While NEW was an exceptional case (take a look at their financials, in 2006, facing major credit problems of which they claim to have been unaware - saying that they had lost track of deliquencies - they paid a massive dividend. But pay attention to something else, while they were paying this massive dividend, they were also floating huge amounts of new capital stock. In essence, they had become a massive Ponzi-scheme).

The issues at NEW are not isolated. Today, the Mortgage Bankers Association announced that deliquencies had increased sharply, to nearly 5% of mortgages, and that forclosures were at a record! Sub-prime mortgage deliquencies are at 13.33%. While their announcement suggested that underlying housing is fine - watch what happens when these houses are dumped on the market. Supply will be increased while demand is falling, a double whammy that will bring median prices sharply lower. Demand will remain far below the pace of the last few years, because tighter lending is taking large numbers of potential borrowers out of the market. Had this happened in 2004, when it was obvious that housing prices were far outstripping their historical link to rents, this might have been averted, but the Fed was busy printing money to prop up the administration.

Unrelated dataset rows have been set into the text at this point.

Properties predicted by machine learning for known or invented materials:

According to ML-r²SCAN+rVV10 shifted to the HSE06 gap, C3H2CuN7 (space group R3m) has a Vd of 15.5. According to ML-r²SCAN shifted to the HSE06 gap, RbC4O2F2 (space group P2/c) has a Vd of 32.7. According to ML-r²SCAN shifted to the HSE06 gap, Rb2Ta4O11 (space group R-3c) has a Vd of 28.2. At the ML-r²SCAN+rVV10 shifted to the HSE06 gap level, CsI (space group Pm-3m) shows a Vd of 27.4. According to ML-r²SCAN shifted to the HSE06 gap, Tl2PbZnF6 (space group Fm-3m) has a Vd of 27.7. According to ML-r²SCAN+rVV10 shifted to the HSE06 gap, Rb3Ac2CeS6 (space group C2/m) has a Vd of 31.5. According to ML-r²SCAN+rVV10 shifted to the HSE06 gap, C10H10F2N2Pd2 (space group P21) has a Vd of 14.3. According to ML-r²SCAN shifted to the HSE06 gap, Zn2ThO4 (space group Pbam) has a Vd of 34.9. At the ML-r²SCAN+rVV10 shifted to the HSE06 gap level, Mg2SnS2I4O16 (space group Immm) shows a Vd of 27.0. At the ML-r²SCAN+rVV10 shifted to the HSE06 gap level, C18H14As4 (space group P-1) shows a Vd of 14.8. At the ML-r²SCAN shifted to the HSE06 gap level, K3BiP3O9N (space group P213) shows a Vd of 42.0. According to ML-r²SCAN+rVV10 shifted to the HSE06 gap, C7H14FN10O6Sm (space group P-1) has a Vd of 39.8. At the ML-r²SCAN shifted to the HSE06 gap+SOC level, Tl3AtBr2 (space group P-3m1) shows a Vd of 6.9. According to ML-r²SCAN+U shifted to the HSE06 gap, Cs2KUCl6 (space group Fm-3m) has a Vd of 19.0. According to ML-r²SCAN shifted to the HSE06 gap, BaTiV2O8 (space group P-1) has a Vd of 20.1. According to ML-r²SCAN+rVV10 shifted to the HSE06 gap, CH3O3PPb (space group R-3) has a Vd of 38.0. At the ML-r²SCAN+U shifted to the HSE06 gap level, Tl2CdNiCl6 (space group Fm-3m) shows a Vd of 22.5. At the ML-r²SCAN with independent particles and G0W0's gap level, AlV3Rh2O12 (space group C2/m) shows a Vd of 12.2. At the ML-r²SCAN+rVV10 shifted to the HSE06 gap level, COSF2 (space group P21/c) shows a Vd of 33.9. According to ML-r²SCAN shifted to the HSE06 gap, Pm2Ti2O7 (space group P21) has a Vd of 28.6. According to ML-r²SCAN shifted to the HSE06 gap, Na2MgGeO4 (space group Pmn21) has a Vd of 46.7. At the ML-r²SCAN shifted to the HSE06 gap level, CsSiNH4F14 (space group P21) shows a Vd of 87. At the ML-r²SCAN shifted to the HSE06 gap level, LiBC3IF9 (space group P213) shows a Vd of 54.8. According to ML-r²SCAN shifted to the HSE06 gap, CuCd(SO4)2 (space group P21/c) has a Vd of 40.5. According to ML-r²SCAN shifted to the HSE06 gap, Cs2Pu3O8(SbO3)2 (space group P-1) has a Vd of 12.8. At the ML-r²SCAN shifted to the HSE06 gap level, SrCaAlF7 (space group P2/c) shows a Vd of 118. At the ML-r²SCAN+U+rVV10 shifted to the HSE06 gap level, Fr9Rb3V4Se24 (space group P-1) shows a Vd of 6.28. At the ML-r²SCAN shifted to the HSE06 gap level, BaInHO2 (space group P3221) shows a Vd of 21.0. According to ML-r²SCAN+rVV10 shifted to the HSE06 gap, LiSn2InBr6 (space group R3) has a Vd of 9.4. At the ML-r²SCAN shifted to the HSE06 gap level, Rb2MgHgCl6 (space group P1) shows a Vd of 27.9. At the ML-r²SCAN+rVV10 shifted to the HSE06 gap level, K2Li2ThS4 (space group C2/m) shows a Vd of 17.0. According to ML-r²SCAN+rVV10 shifted to the HSE06 gap, C7Cu6N6O6 (space group P-1) has a Vd of 7.8.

Estimates, from a fitted model

# ML-estimated Debye temperature [kelvin]; ML-estimated room-temperature thermal conductivity [W/(cm K)]
Co4 La1 P12 = 615 0.090
Co1 Cu4 Sc1 = 352 0.336
Cd1 Eu1 Sn1 = 199 0.0199
VZnAgO4 = 314 0.0120
BaNaSi6 = 373 0.099
Si3 Sr1 Ti1 = 454 0.128
B1 H1 I3 K1 O10 = 249 0.0088
In2 Li2 Pt1 Se5 = 205 0.0150
Ba1 Cu2 S4 Sr1 = 281 0.0095
SrGa0.85Al0.15Ge = 270 0.101
Ba3 Ni2 O10 Pt1 Y2 = 372 0.0198
Si0.11B0.99Ir = 349 0.213
Se1 Si2 = 315 0.116
Cu4 Nd1 Pt1 = 273 0.304
YFe3.76Co0.24As12 = 418 0.0282
Li4 Sr1 = 216 0.366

Learned estimates of DFT results for real and hypothetical materials (not simulated directly)

With ML-DFT (r2SCAN), we obtain for K₃Sr₅Mo₄V₄O₂₄ in #65 an energy by which FM order is favored over the best competing order of -43 meV per magnetic atom.
Calculations on AgCuFeRhO4 in Pmc21 with ML-r²SCAN+U yield an energy by which FM order is favored over the best competing order of -118 meV per magnetic atom.
With ML-r²SCAN+U, we obtain for BiFe₂SbO₈ in #3 an energy by which FM order is favored over the best competing order of -70 meV per magnetic atom.
With ML-r²SCAN+U, we obtain for Be₄ZnIn₂CoO₈ in #216 an energy by which FM order is favored over the best competing order of -5 meV per magnetic atom.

- LiMgZr4C6 (space group P1): ML-r2SCAN intrinsic resistivity at 300 K 57 uOhm cm
- LaSn2 (space group I41/amd, No. 141): ML-r2SCAN intrinsic resistivity at 300 K 49 uOhm cm
- Ba2CoO4 (space group I4/mmm): ML-PBEsol intrinsic resistivity at 300 K 55 uOhm cm
- AlGa5 (space group P-62m, No. 189): ML-r2SCAN intrinsic resistivity at 300 K 8.4 uOhm cm
- Mg8Sc4Si3Ge3N6 (space group P-6m2, No. 187): ML-r2SCAN intrinsic resistivity at 300 K 26.9 uOhm cm
- HoIrTi (space group P-62m, No. 189): ML-r2SCAN intrinsic resistivity at 300 K 108 uOhm cm
- CaTaN2 (space group R-3m, No. 166): ML-r2SCAN intrinsic resistivity at 300 K 52 uOhm cm
- LiPd6Sb (space group Cmmm, No. 65): ML-r2SCAN intrinsic resistivity at 300 K 13.3 uOhm cm
- Ga3AlN (space group Pm-3m, No. 221): ML-r2SCAN intrinsic resistivity at 300 K 22.5 uOhm cm
- Ir4RuSi (space group P-1, No. 2): ML-r2SCAN intrinsic resistivity at 300 K 44.5 uOhm cm
- Mg3Ti9AlC4 (space group Cmcm, No. 63): ML-PBEsol intrinsic resistivity at 300 K 44.1 uOhm cm
- SrCo2P2 (space group I4/mmm, No. 139): ML-PBEsol intrinsic resistivity at 300 K 23.5 uOhm cm
- In2Ge3N4 (space group R-3m, No. 166): ML-r2SCAN intrinsic resistivity at 300 K 33.9 uOhm cm
- La11Te2PPb3S (space group C2/m): ML-PBEsol + spin-orbit coupling intrinsic resistivity at 300 K 131 uOhm cm
- Ca3CeAl5Pt8 (space group R3m, No. 160): ML-PBEsol intrinsic resistivity at 300 K 28.4 uOhm cm
- Ce7AlSi6Os2 (space group P-1): ML-r2SCAN intrinsic resistivity at 300 K 233 uOhm cm
- Ti12Al9Bi2O7 (space group Aea2, No. 41): ML-r2SCAN intrinsic resistivity at 300 K 94 uOhm cm
- ScAg (space group Pm-3m, No. 221): ML-r2SCAN intrinsic resistivity at 300 K 18.8 uOhm cm
- ZrNiSb (space group F-43m): ML-r2SCAN intrinsic resistivity at 300 K 46.1 uOhm cm
- MnAl3Ge (space group I4/mmm, No. 139): ML-r2SCAN intrinsic resistivity at 300 K 37.1 uOhm cm
- NiBBi (space group C2/m): ML-r2SCAN intrinsic resistivity at 300 K 23.0 uOhm cm
- TaFeB3 (space group Cmcm): ML-r2SCAN intrinsic resistivity at 300 K 21.1 uOhm cm
- Sc4InTe3 (space group P63/mmc, No. 194): ML-r2SCAN intrinsic resistivity at 300 K 53 uOhm cm
- nickel arsenide (NiAs) (space group P63/mmc, No. 194): ML-r2SCAN intrinsic resistivity at 300 K 12.4 uOhm cm
- YbHgO2 (space group C2, No. 5): ML-r2SCAN intrinsic resistivity at 300 K 35.3 uOhm cm
- Zn2Pt3Au3 (space group I41/acd): ML-PBEsol intrinsic resistivity at 300 K 8.3 uOhm cm
- Tm2FeSn6 (space group Cmmm, No. 65): ML-r2SCAN intrinsic resistivity at 300 K 27.0 uOhm cm
- Ba5Al2Zn3GaRh3 (space group Immm, No. 71): ML-r2SCAN intrinsic resistivity at 300 K 80 uOhm cm
- Ca12PaCo3Sn7Au2 (space group P21/m): ML-r2SCAN intrinsic resistivity at 300 K 135 uOhm cm
- La5Ti3Mn4Ge5 (space group Cm, No. 8): ML-PBEsol + spin-orbit coupling intrinsic resistivity at 300 K 266 uOhm cm
- MnAu4 (space group I4/m): ML-r2SCAN intrinsic resistivity at 300 K 6.1 uOhm cm
- Sr4Mo3O10 (space group I4/mmm, No. 139): ML-r2SCAN intrinsic resistivity at 300 K 26.2 uOhm cm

The problems get worse, unfortunately, because of things called Collateralized Debt Obligations (CDOs). These are a derivative security based on the risk in a loan porfolio. Essentially, investors are able to purchase certain parts of the risk (potential losses) in a loan portfolio, rather than the actual loans themselves. As an example, say we have $100 million in loans that are sub-prime. It is likely that we will see defaults of around 9%. We don't know which loans will default, so if we purchase a portion of the portfolio we would expect to have 9% of the loans go bad. But, with financial engineering, we can structure this portfolio so that the first 15% of losses go to someone else. We purchase not the portfolio, but the risk. Now if there are 9% losses, we still get all of our principal back. Since the models suggest that there is statistically zero chance of having defaults in excess of 15% in the portfolio, our portion is AAA rated. Voila, we have made Tier 1 capital out of a junk bond. With such assets, the bank can now leverage 9 times and relend.

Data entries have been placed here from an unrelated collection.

Machine-learning estimates for possibly hypothetical materials (not simulated directly):

ML-r2SCAN+rVV10 with HSE06 band edges run on I-43m Li3NbO4(110) on R-3m RbLaO2(10-14) finished: valence offset (film less substrate) = -1.34 eV
ML-hybrid DFT (HSE06) run on non-crystalline Mg–Si–Ta–O (15.2 at.% Mg, 13.7 at.% Si, 8.1 at.% Ta and 63 at.% O) (remark: a learned potential made the glass) finished: predicted gap with tail states = 5.19 eV
ML-DFT (r2SCAN) run on amorphous ZrO₂ with an Ir₃Ta overlayer, with 7 interfacial O atoms per nm² (remark: a learned potential made the glass; this method failed a lab check) finished: effective work function = 5.16 eV
ML-DFT (r2SCAN) run on BaMgO₂ (Pnma), T = 300 K finished: isotopically pure lattice thermal conductivity = 4.9 W/(m K)
ML-r2SCAN with HSE06's shift run on non-crystalline Y–Si–O (30.3 at.% Y, 8.1 at.% Si and 61.6 at.% O) (remark: a learned potential made the glass; this method failed a lab check) finished: predicted Tauc gap = 5.62 eV
ML-r2SCAN+rVV10 with HSE06 band edges run on I4/mmm Bi2O2Te(112) on P63/mmc MoTe2(0001) finished: valence offset (film less substrate) = 0.59 eV
ML-r2SCAN+U and HSE06 run on Ba₂Nd₂Fe₅Te₆O₂₄ (Immm) finished: static permittivity = 21.5
ML-DFT (r2SCAN) run on non-crystalline Al–Hf–Si–O (20.2 at.% Al, 9.9 at.% Hf, 6.6 at.% Si and 63.3 at.% O) (remark: a learned potential made the glass) finished: static dielectric constant = 10.1
ML-r2SCAN+rVV10 run on KRb2ScTe2S (Pm), at 300 K finished: isotopically pure lattice thermal conductivity = 0.52 W/(m K)
ML-r2SCAN+rVV10 run on TlCuMgHfTe₄ (I-4) finished: bulk modulus = 29.6 GPa
ML-r2SCAN+rVV10 with HSE06 band edges run on MoSi₂ (110) on top of SrCaGe (100) (remark: this method failed a lab check) finished: electron barrier = 0.54 eV
ML-r2SCAN+rVV10 run on CsY₂Ag₂P₃Se₁₀ (Cmcm) finished: bulk modulus = 26.8 GPa
ML-r2SCAN+rVV10 with HSE06 band edges run on AgCl (100)/6H SiC (10-10) interface finished: valence offset (film less substrate) = -0.19 eV
ML-RPBE run on Rh₁₃Pt₃(122) slab (Amm2) finished: adsorption energy of H by RPBE = -0.48 eV
ML-DFT (r2SCAN) run on Ru3O (P63/mmc), (0001) surface finished: work function = 5.67 eV
ML-DD-RSH-CAM run on SrLiTeF (P4/nmm), Te vacancy (V_Te) (remark: further charges may be stable) finished: transition level above valence band (0/-1) = 3.78 eV
ML-DFT (r2SCAN) run on SrLa₂Ga₂ (P4/mbm) finished: bulk modulus = 40.7 GPa
ML-DFT (r2SCAN) run on SrNb₂Ga₂Sn₂O₁₃ (I4/m), T = 300 K finished: isotopically pure lattice thermal conductivity = 3.03 W/(m K)
ML-r2SCAN+rVV10 run on amorphous Si64P29Al7 oxide (remark: a learned potential made the glass) finished: density = 2.31 g/cm³
ML-r2SCAN+rVV10 with HSE06 band edges run on GaF₃ (01-12)/trigonal La₂O₃ (0001) interface, lattice match 2 finished: valence offset (film less substrate) = -4.90 eV
ML-DFT (r2SCAN) run on non-crystalline La–Si–O (23 at.% La, 14.1 at.% Si and 62.8 at.% O) (remark: a learned potential made the glass) finished: predicted gap with tail states = 4.40 eV
ML-DD-r2SCANH with spin-orbit coupling run on Cd₂Be₂TeSe₃ (C2) finished: predicted band gap = 2.85 eV
ML-r2SCAN with HSE06 band edges run on Mg₄P₆O₁₉ (P-1), Mg interstitial (Mgᵢ), at the chemical potential limit most favorable to the defect (remark: further charges may be stable) finished: formation energy with Fermi level in mid gap = 2.88 eV
ML-r2SCAN+rVV10 run on non-crystalline Si–Nb–Al–O (13.2 at.% Si, 12.9 at.% Nb, 6.1 at.% Al and 67.8 at.% O) (remark: a learned potential made the glass) finished: density = 3.17 g/cm³
ML-r2SCAN+rVV10 run on LiI (110) on top of KI (100) (remark: this method failed a lab check) finished: work of separation = 0.24 J/m²
ML-DFT (r2SCAN) run on InZrF₅ (C2/c) finished: hole mass = 1.93 m_e
ML-HSE06 + SOC run on junction between In₀.₃₁₂₅Al₀.₆₈₇₅As₀.₉₃₇₅P₀.₀₆₂₅ and AlAs grown on AlAs₀.₄₃₇₅Sb₀.₅₆₂₅(001) (remark: this method failed a lab check) finished: hole barrier from the first layer into the second = 0.07 eV
ML-DFT (r2SCAN) run on non-crystalline GeSe (atomic ratio Ge:Se = 3:97) (remark: a learned potential made the glass) finished: static dielectric constant = 8.1
ML-r2SCAN with HSE06 band edges run on ZnS (P6₃mc), Co dopant on a Zn site (Co_Zn), at the chemical potential limit most favorable to the defect (remark: further charges may be stable) finished: formation energy with Fermi level in mid gap = 0.08 eV
ML-r2SCAN+rVV10 run on Re₃Se₄Cl bilayer (remark: this method failed a lab check) finished: work of separation = 0.339 J/m²
ML-DFT (r2SCAN) run on Y₆Ni₂Rh (Immm), neutral Ni vacancy (V_Ni), nickel chemical potential at its upper limit finished: defect formation energy = 1.02 eV
ML-r2SCAN+rVV10 run on NaMg₂InTe₄ (Pmn2₁) finished: mean electron mass = 0.277 m_e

The problem is, we are getting dangerously close to that 15%, and when we cross it, big banks are going to start to take losses in their high quality assets. This is going to require that they deleverage, and they may be forced to liquidate as well in order to maintain capital requirements. This will be VERY VERY ugly.

At the same time, central banks are tightening because of the inflation that they have created and they will be hard pressed to lower interest rates significantly (though they will do so to prop up the banks if necessary). The problem is, banks are about to find that they cannot lend, because no one is sufficiently credit-worthy. As house prices fall, most homeowners will be too heavily leveraged. Those that can borrow (retirees, for instance) mostly will not want to.

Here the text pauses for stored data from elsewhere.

Properties predicted by machine learning for real and hypothetical materials

Crystal; Method; Unrelaxed work of separation [J/m²]
monolayer BiOBr on HfN(100); ML-r2SCAN+rVV10; 1.0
At the ML-HSE level, a (201)-oriented surface of monoclinic Na₅Li₃Fe₂F₁₄ (C2/c) (from the bulk band edges) shows a valence band maximum below the vacuum level of 8.33 eV. According to ML-r²SCAN, a Mg/GaSb(001) stack has a specific interface energy γi of 0.04 J/m2.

Output of a DFT surrogate for materials that may not exist (not first-principles results)

formula & method & remark & formation energy per atom (ΔE$_f$) [eV/atom] \\
\hline
amorphous Sb16Al15Ge69 & ML-r2SCAN+D3 & a learned potential made the glass & -0.27 \\
Y$_{0.54}$Al$_{0.27}$Si$_{0.19}$O$_{1.59}$ glass & ML-DFT (r2SCAN) & a learned potential made the glass & -3.46 \\
tantalum silicon titanium oxynitride glass (Si/(Ta+Si+Ti) = 0.41, Ti/(Ta+Si+Ti) = 0.04, N/(N+O) = 0.23) & ML-DFT (r2SCAN) & a learned potential made the glass & -2.42 \\
Ge$_{0.19}$Si$_{0.07}$Te$_{0.59}$Se$_{0.15}$ glass & ML-r2SCAN+D3 & a learned potential made the glass & 0.00 \\
Si$_{0.61}$Ti$_{0.26}$Sc$_{0.13}$O$_{1.94}$ glass & ML-DFT (r2SCAN) & a learned potential made the glass & -3.03 \\
germanium scandium oxynitride glass (Sc/(Ge+Sc) = 0.21, N/(N+O) = 0.19) & ML-DFT (r2SCAN) & a learned potential made the glass & -2.04 \\
Al$_{0.73}$Si$_{0.23}$Y$_{0.04}$O$_{1.61}$ glass & ML-DFT (r2SCAN) & a learned potential made the glass & -3.10 \\
amorphous Si43Y39Al18 oxynitride with 31% N & ML-DFT (r2SCAN) & a learned potential made the glass & -2.69 \\
silicon aluminum oxynitride glass (Al/(Si+Al) = 0.43, N/(N+O) = 0.08) & ML-DFT (r2SCAN) & a learned potential made the glass & -2.80 \\
glassy La-doped SiO2 (17 cation % La) & ML-DFT (r2SCAN) & a learned potential made the glass & -3.05 \\
amorphous La58S42 oxide & ML-DFT (r2SCAN) & a learned potential made the glass & -3.02 \\
Ti$_{0.64}$Si$_{0.28}$Mg$_{0.08}$O$_{1.92}$ glass & ML-DFT (r2SCAN) & a learned potential made the glass & -2.91 \\
Ga$_{0.03}$Te$_{0.8}$Se$_{0.17}$ glass & ML-r2SCAN+D3 & a learned potential made the glass & 0.07 \\
silicon lanthanum oxynitride glass (La/(Si+La) = 0.25, N/(N+O) = 0.23) & ML-DFT (r2SCAN) & a learned potential made the glass & -2.64 \\
Ge$_{0.16}$Sb$_{0.49}$Te$_{0.09}$Se$_{0.26}$ glass & ML-r2SCAN+D3 & a learned potential made the glass & -0.03 \\
silicon lanthanum yttrium oxynitride glass (La/(Si+La+Y) = 0.19, Y/(Si+La+Y) = 0.18, N/(N+O) = 0.11) & ML-DFT (r2SCAN) & a learned potential made the glass & -3.02 \\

Keep your eyes peeled and your powder dry - there will be values cropping up in the next several months. At last.


  1. Great analysis. I read somewhere a couple of months ago to wait until the financials being to turn. Once they turn, the rest of the market will follow. I agree with your sentiment exactly, and I can't tell you how excited I am at the possibility of picking up some bargains in the next couple of months.

  2. Good insight. Since finanicals represent something like 21% of the total capitaliation of the S&P500, when they turn, almost by definition, so does the market.

    Nothing better than being the only guy in the house with cash when there is a liquidity crisis.

  3. Trying to time market bottom is difficult to do. There are a few themes I like and feel comfortable owning for next few years out..despite normal market gyrations. Gloom and doom will come.. but I'm just not convinced it will come just yet.

    Best bet is to have the names of companies you want to buy ready now. In other words, ask yourself, what business do I want to be in over the next 2-5 years? Who do I want to own? Then, determine a price that you would be willing to pay. If the current price is below a price you would be willing to pay, buy now. If not, wait or instead buy some of what you like that is.